Saturday, May 03, 2008


Samy is Free

December 15, 2001, dawned overcast at Pakistan’s Chaman crossing point into Afghanistan, and Al-Jazeera reporter Abdelhaq Sadah and cameraman Sami Muhyideen al-Haj were anxious to get moving. Just across the border, the Taliban had fled Kandahar, their rule effectively ended by a fierce U.S. air and Afghan ground assault. The pair’s assignment was to cover the aftermath.

They wouldn’t get far, as Sadah recalls today. When they presented their passports, a Pakistani border guard grew angry. Sadah could go through, the officer barked, but there was a problem with al-Haj’s passport. The officer produced an English-language notice from Pakistani intelligence instructing border guards to apprehend al-Haj for suspected links to al-Qaeda, Sadah recalled.

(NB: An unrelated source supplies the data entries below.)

Al$_2$BaO$_6$Zr in R32, no. 155, at 12 GPa / r2SCAN meta-GGA / length of lattice vector a 5.253 angstrom / cell parameter along the c axis 12.82 angstrom / crystal density 6.155 g/cm³ / mean NN distance 1.961 angstrom / minimum first-shell distance around Al 1.841 angstrom / longest Al bond length in the first coordination shell 1.958 angstrom
Co$_3$NbTi$_2$ in Amm2, no. 38, at 2.5 GPa / DFT (PBEsol) / length of lattice vector a 4.238 angstrom / b-axis length 2.672 angstrom / cell parameter along the c axis 13.88 angstrom / crystal density 7.718 g/cm³ / mean NN distance 2.478 angstrom / minimum first-shell distance around Ti 2.400 angstrom
Mo$_5$Ni$_2$ in C2/m, no. 12 / r2SCAN meta-GGA / length of lattice vector a 12.45 angstrom / b-axis length 2.601 angstrom / cell parameter along the c axis 6.732 angstrom / crystal density 9.901 g/cm³ / mean NN distance 2.590 angstrom / cell angle beta (conventional cell) 113.2 °
Ge$_4$NiZr in P4/mmm, no. 123, +2% biaxial strain in the (001) plane / r2SCAN meta-GGA / length of lattice vector a 3.893 angstrom / cell parameter along the c axis 7.146 angstrom / crystal density 6.753 g/cm³ / mean NN distance 2.521 angstrom / minimum first-shell distance around Ge 2.457 angstrom / longest Ge bond length in the first coordination shell 2.998 angstrom
Al$_3$Ga$_2$O$_8$ in C2/m, no. 12, -1% uniaxial strain along [100] / r2SCAN meta-GGA / length of lattice vector a 9.649 angstrom / b-axis length 5.729 angstrom / cell parameter along the c axis 4.897 angstrom / crystal density 4.585 g/cm³ / mean NN distance 1.857 angstrom / minimum first-shell distance around Al 1.869 angstrom
B$_3$CHf$_4$ in Pm-3m, no. 221 / r2SCAN meta-GGA / length of lattice vector a 4.771 angstrom / crystal density 11.59 g/cm³ / mean NN distance 2.386 angstrom
Ba$_3$Bi$_4$Sc$_2$ in C2/m, no. 12, -1.5% biaxial strain in the (100) plane / r2SCAN meta-GGA / length of lattice vector a 15.89 angstrom / b-axis length 4.879 angstrom / cell parameter along the c axis 10.64 angstrom / crystal density 6.330 g/cm³ / mean NN distance 3.065 angstrom / minimum first-shell distance around Sc 2.788 angstrom
Ir$_4$MnV$_3$ in Cmmm, no. 65 / r2SCAN meta-GGA (remark: doubtful) / length of lattice vector a 7.154 angstrom / b-axis length 7.828 angstrom / cell parameter along the c axis 3.941 angstrom / crystal density 14.69 g/cm³ / mean NN distance 2.614 angstrom
ZrSeTe in I212121 / HSE06 hybrid DFT / length of lattice vector a 6.331 angstrom / b-axis length 6.471 angstrom / cell parameter along the c axis 11.36 angstrom / crystal density 4.251 g/cm³ / mean NN distance 2.603 angstrom / minimum first-shell distance around Se 2.529 angstrom
ordered Ga$_{0.25}$Al$_{0.75}$P in Pmm2, no. 25, +0.75% biaxial strain in the (100) plane / DFT (PBEsol) / length of lattice vector a 3.848 angstrom / b-axis length 7.789 angstrom / cell parameter along the c axis 5.497 angstrom / crystal density 2.767 g/cm³ / mean NN distance 2.370 angstrom / minimum first-shell distance around Ga 2.366 angstrom
CdMnSe$_2$ in Cm, no. 8, -1.6% biaxial strain in the (001) plane / r2SCAN meta-GGA / length of lattice vector a 7.207 angstrom / b-axis length 4.191 angstrom / cell parameter along the c axis 7.432 angstrom / crystal density 5.085 g/cm³ / mean NN distance 2.554 angstrom / minimum first-shell distance around Mn 2.530 angstrom
Al$_3$CuLiNiZr$_3$ in P-62c, no. 190 / r2SCAN meta-GGA / length of lattice vector a 6.537 angstrom / cell parameter along the c axis 8.051 angstrom / crystal density 5.393 g/cm³ / mean NN distance 2.568 angstrom / minimum first-shell distance around Cu 2.520 angstrom / longest Cu bond length in the first coordination shell 2.830 angstrom
CrRb$_3$Se$_4$ in I-43m, no. 217 / DFT (PBEsol) / length of lattice vector a 8.101 angstrom / crystal density 3.900 g/cm³ / mean NN distance 2.649 angstrom
Cu$_2$Lu$_3$MgRh$_3$ in Amm2, no. 38, +0.8% biaxial strain in the (001) plane / r2SCAN meta-GGA / length of lattice vector a 3.955 angstrom / b-axis length 11.92 angstrom / cell parameter along the c axis 6.880 angstrom / crystal density 10.09 g/cm³ / mean NN distance 2.664 angstrom / minimum first-shell distance around Rh 2.575 angstrom
BaSrMgGa2As4 in Cm / r2SCAN meta-GGA / length of lattice vector a 15.85 angstrom / b-axis length 4.037 angstrom / cell parameter along the c axis 7.436 angstrom / crystal density 5.078 g/cm³ / mean NN distance 2.668 angstrom / cell angle beta (conventional cell) 108.8 °
Pd2Au3CuIn3 in P-62m, at 5 GPa / r2SCAN meta-GGA / length of lattice vector a 7.688 angstrom / cell parameter along the c axis 2.959 angstrom / crystal density 13.29 g/cm³ / mean NN distance 2.726 angstrom / average distance from the Cu site to its 11 nearest neighbors 2.748 angstrom
Mg$_5$Pd$_4$Pt in P4/mmm, no. 123 / r2SCAN meta-GGA / length of lattice vector a 3.041 angstrom / cell parameter along the c axis 16.86 angstrom / crystal density 7.910 g/cm³ / mean NN distance 2.726 angstrom / minimum first-shell distance around Pd 2.725 angstrom / longest Pd bond length in the first coordination shell 3.375 angstrom
B2 InTe, at 3 GPa / r2SCAN meta-GGA / length of lattice vector a 3.784 angstrom / crystal density 7.429 g/cm³ / mean NN distance 3.277 angstrom / minimum first-shell distance around Te 3.277 angstrom / longest Te bond length in the first coordination shell 3.277 angstrom / relative volume change -5.918 %; vs lab value: InTe (I4/mcm) at ambient pressure: density 6.29 g/cm³ (298 K)
InMn$_5$ in Cmmm, no. 65, -2% uniaxial strain along [010] / DFT (PBEsol) / length of lattice vector a 3.861 angstrom / b-axis length 9.877 angstrom / cell parameter along the c axis 3.850 angstrom / crystal density 8.811 g/cm³ / mean NN distance 2.411 angstrom / minimum first-shell distance around Mn 2.279 angstrom
Fe$_2$Mn$_2$Pd$_3$ in Imm2, no. 44 / DFT (PBEsol) (remark: doubtful) / length of lattice vector a 2.640 angstrom / b-axis length 3.549 angstrom / cell parameter along the c axis 18.94 angstrom / crystal density 10.12 g/cm³ / mean NN distance 2.493 angstrom / minimum first-shell distance around Mn 2.374 angstrom
AlO$_3$Ti in R-3, no. 148, +0.5% biaxial strain in the (0001) plane / r2SCAN meta-GGA / length of lattice vector a 4.922 angstrom / cell parameter along the c axis 13.72 angstrom / crystal density 4.251 g/cm³ / mean NN distance 1.891 angstrom / minimum first-shell distance around Al 1.859 angstrom / longest Al bond length in the first coordination shell 1.981 angstrom
Co$_3$F$_6$O$_6$V$_4$ in C2, no. 5 / PBE+U / length of lattice vector a 10.69 angstrom / b-axis length 7.795 angstrom / cell parameter along the c axis 8.021 angstrom / cell angle beta (conventional cell) 128.4 °
TeS in P1 / DFT (PBEsol) / length of lattice vector a 4.059 angstrom / b-axis length 4.194 angstrom / cell parameter along the c axis 10.46 angstrom / crystal density 5.059 g/cm³ / mean NN distance 2.379 angstrom / minimum Te–neighbor distance d$_{min}$ 2.506 angstrom
Ge$_5$NbSiTi$_2$ in C2, no. 5 / r2SCAN meta-GGA / length of lattice vector a 4.904 angstrom / b-axis length 8.472 angstrom / cell parameter along the c axis 6.759 angstrom / crystal density 6.858 g/cm³ / mean NN distance 2.642 angstrom / cell angle beta (conventional cell) 90.05 °
ordered SnS$_{0.5}$Se$_{0.5}$Te in P2, no. 3 / DFT (PBEsol) / length of lattice vector a 4.743 angstrom / b-axis length 6.300 angstrom / cell parameter along the c axis 12.23 angstrom / crystal density 5.490 g/cm³ / mean NN distance 2.622 angstrom / cell angle beta (conventional cell) 92.25 °
Ta4Os2NiPdSn4 in I-4, -1.5% biaxial strain in the (001) plane / HSE06 hybrid DFT / length of lattice vector a 6.047 angstrom / cell parameter along the c axis 12.45 angstrom / crystal density 12.73 g/cm³ / mean NN distance 2.599 angstrom / minimum first-shell distance around Pd 2.653 angstrom / longest Pd bond length in the first coordination shell 2.690 angstrom
Ag$_3$Au$_8$ in C2/m, no. 12, -1.5% biaxial strain in the (001) plane / r2SCAN meta-GGA / length of lattice vector a 9.101 angstrom / b-axis length 4.037 angstrom / cell parameter along the c axis 10.74 angstrom / crystal density 16.54 g/cm³ / mean NN distance 2.873 angstrom / minimum first-shell distance around Ag 2.870 angstrom
B19 WIr in Pmma, -1.2% uniaxial strain along [001] / r2SCAN meta-GGA / length of lattice vector a 4.468 angstrom / b-axis length 2.775 angstrom / cell parameter along the c axis 4.769 angstrom / crystal density 21.12 g/cm³ / mean NN distance 2.725 angstrom / minimum first-shell distance around Ir 2.725 angstrom; vs lab value: WIr (Pmma): a = 4.452, b = 2.76, c = 4.811 Å (diffraction, on the paper's own axes)
Al$_5$NbTi$_6$ in P2/m, no. 10, at 8 GPa / r2SCAN meta-GGA / length of lattice vector a 4.651 angstrom / b-axis length 5.836 angstrom / cell parameter along the c axis 6.863 angstrom / crystal density 4.625 g/cm³ / mean NN distance 2.725 angstrom / minimum first-shell distance around Nb 2.740 angstrom
C$_8$H$_{20}$Cu$_2$I$_2$N$_4$S$_4$ in P-1, no. 2, -0.75% biaxial strain in the (010) plane / HSE06+D3 / length of lattice vector a 7.372 angstrom / b-axis length 8.117 angstrom / cell parameter along the c axis 9.305 angstrom / crystal density 2.291 g/cm³ / mean NN distance 1.284 angstrom / minimum first-shell distance around N 1.008 angstrom; vs lab value: C8H20Cu2I2N4S4 (P-1): a = 7.429, b = 8.076, c = 9.614 Å (single crystal, 296 K, single-crystal X-ray diffraction, on the paper's own axes)
NiO$_3$Se in Pnma, no. 62, -3% biaxial strain in the (001) plane / HSE06 hybrid DFT (remark: not the ground state) / length of lattice vector a 5.725 angstrom / b-axis length 7.318 angstrom / cell parameter along the c axis 5.064 angstrom / crystal density 5.813 g/cm³ / mean NN distance 1.779 angstrom / minimum first-shell distance around O 1.712 angstrom
CrPt5P in P4/mmm, spins parallel / DFT (PBEsol) / length of lattice vector a 3.889 angstrom / cell parameter along the c axis 6.836 angstrom / crystal density 17.00 g/cm³ / mean NN distance 2.516 angstrom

DFT results

BaHfO9Sn2Sr2 in P3m1
functional: HSE06
electron band mass: 0.32 mₑ

pyrite IrO2
functional: GGA-PBEsol
density of electronic states g(E) within roughly 0.4 eV on either side of the Fermi level: 0.615 states/eV per atom
Hill shear modulus: 152.0 GPa
isotropic Young's modulus in the Voigt–Reuss–Hill (VRH) scheme: 395.1 GPa
elastic stiffness c11: 497.4 GPa
elastic stiffness c12: 244.5 GPa
elastic stiffness c44: 171.8 GPa

MgLu2SiO6 in R-3
functional: GGA-PBEsol
remark: doubtful: two programs disagree under PBEsol
birefringence Δn (ne − no): -0.036

ClH4K5 in Immm
functional: r²SCAN
unit-cell edge length a: 4.090 Å
b-axis length: 5.934 Å
unit-cell parameter c: 20.57 Å
mass density: 1.563 g/cm3
average nearest-neighbor distance: 2.843 Å

MoNi5 in Cmmm, at 2 GPa
functional: HSE06
V/N: 11 A^3/atom

Pb2SSe2Sn2Te in Cm, +2% biaxial strain in the (001) plane
functional: r²SCAN
remark: doubtful: the cells may differ in a second way, such as a distortion that only some of them made, so their differences needn't come from the stated change; without LO-TO splitting
highest-frequency Γ mode without LO–TO splitting: 172 cm^-1

Cd6S2Se3Te in P31m
functional: HISS
compression modulus: 55 GPa

Ba3CuN2O in P4/mmm
functional: PBEsol+SOC
density of electronic states g(E) within roughly 0.2 eV on either side of the Fermi level: 0.492 states/eV per atom

BaITe in Immm
functional: PET-MAD-S 1.6 (machine-learned potential)
Hill shear modulus: 7.16 GPa
isotropic Young's modulus in the Voigt–Reuss–Hill (VRH) scheme: 18.84 GPa
Poisson's ratio (Hill): 0.315
longitudinal sound speed in the polycrystalline material: 2.335 km s⁻¹
transverse elastic wave velocity in the polycrystal: 1.213 km s⁻¹
ΘD (elastic): 114.0 K

CoNi3Ta2 in R-3m
functional: EAM (force field)
Hill shear modulus: 71.05 GPa
isotropic Young's modulus in the Voigt–Reuss–Hill (VRH) scheme: 188.1 GPa
maximum phonon frequency at Γ (simulation cell): 419.1 cm^-1
Poisson's ratio (Hill): 0.324
longitudinal sound speed in the polycrystalline material: 4.585 km s⁻¹
transverse elastic wave velocity in the polycrystal: 2.341 km s⁻¹

MgOY3 in Pm-3m
functional: PET-OMAD-S (machine-learned potential)
V/N: 22 A^3/atom

GeSc2S4 in R3m
functional: r2SCAN+rVV10
electron band mass: 0.75 mₑ

MgSc2HfN4 in P2/m, +2% uniaxial strain along [100]
functional: r²SCAN
V/N: 11 A^3/atom

CaCoH6Li in F-43m, +1% biaxial strain in the (110) plane
functional: GGA-PBEsol
static dielectric constant κ: 12

LuO8Si2Ta in I-4
functional: r²SCAN
calculated smallest direct gap: 3.992 eV

Au2InNi in I4/mmm, on the lattice of Au2AgIn
functional: PBEsol+DMFT
calculated VBM–CBM gap: 0.0 eV

NbTiVW in F-43m, at 4.5 GPa
functional: r²SCAN
remark: without LO-TO splitting
highest-frequency Γ mode without LO–TO splitting: 247 cm^-1

Nb4Rh4SbSn3 in P-43m, -1% biaxial strain in the (111) plane
functional: TM
density of electronic states g(E) within roughly 0.4 eV on either side of the Fermi level: 0.858 states/eV per atom

BaO6Sb2 in C2/m
functional: GGA-PBEsol
V/N: 16 A^3/atom
experimental value: BaO6Sb2 (P-31m): volume = 15.59 Å³/atom (294 K, diffraction)

CaN2Zr in R-3m, at 8 GPa
functional: r²SCAN
unit-cell edge length a: 3.270 Å
unit-cell parameter c: 16.57 Å
mass density: 5.173 g/cm3
average nearest-neighbor distance: 2.289 Å
smallest first-neighbour distance of nitrogen: 2.235 Å
longest N–neighbour distance in the first coordination sphere: 2.452 Å

NbMoSSe3 in P3m1
functional: rVV10
compression modulus: 50 GPa

Ru2ZrGe in P4/mmm
functional: LDA
V/N: 15 A^3/atom

GaSbSn in P-3m1
functional: r²SCAN
remark: without LO-TO splitting
highest-frequency Γ mode without LO–TO splitting: 244 cm^-1

O9W2Y2 in P-1
functional: GGA-PBEsol
static dielectric constant κ: 22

Both journalists were puzzled. Several times over two months, al-Haj had crossed Chaman with another Al-Jazeera crew without incident. Just a few days earlier, Sadah and al-Haj had traveled across the border to Spinboldak, where they reported on damage to the main Afghan road from Chaman to Kandahar.

Al-Haj thought there was a misunderstanding. The written order that the border guard produced listed the number of his old Sudanese passport, which he had lost two years earlier. A Pakistani intelligence official identifying himself as Major Nadeem arrived at the border later that day and told the two journalists not to worry. The next morning, Sadah said, the major drove off with al-Haj.

“Since that time, I have not seen Sami,” Sadah told CPJ. Neither have al-Haj’s colleagues, family, and friends.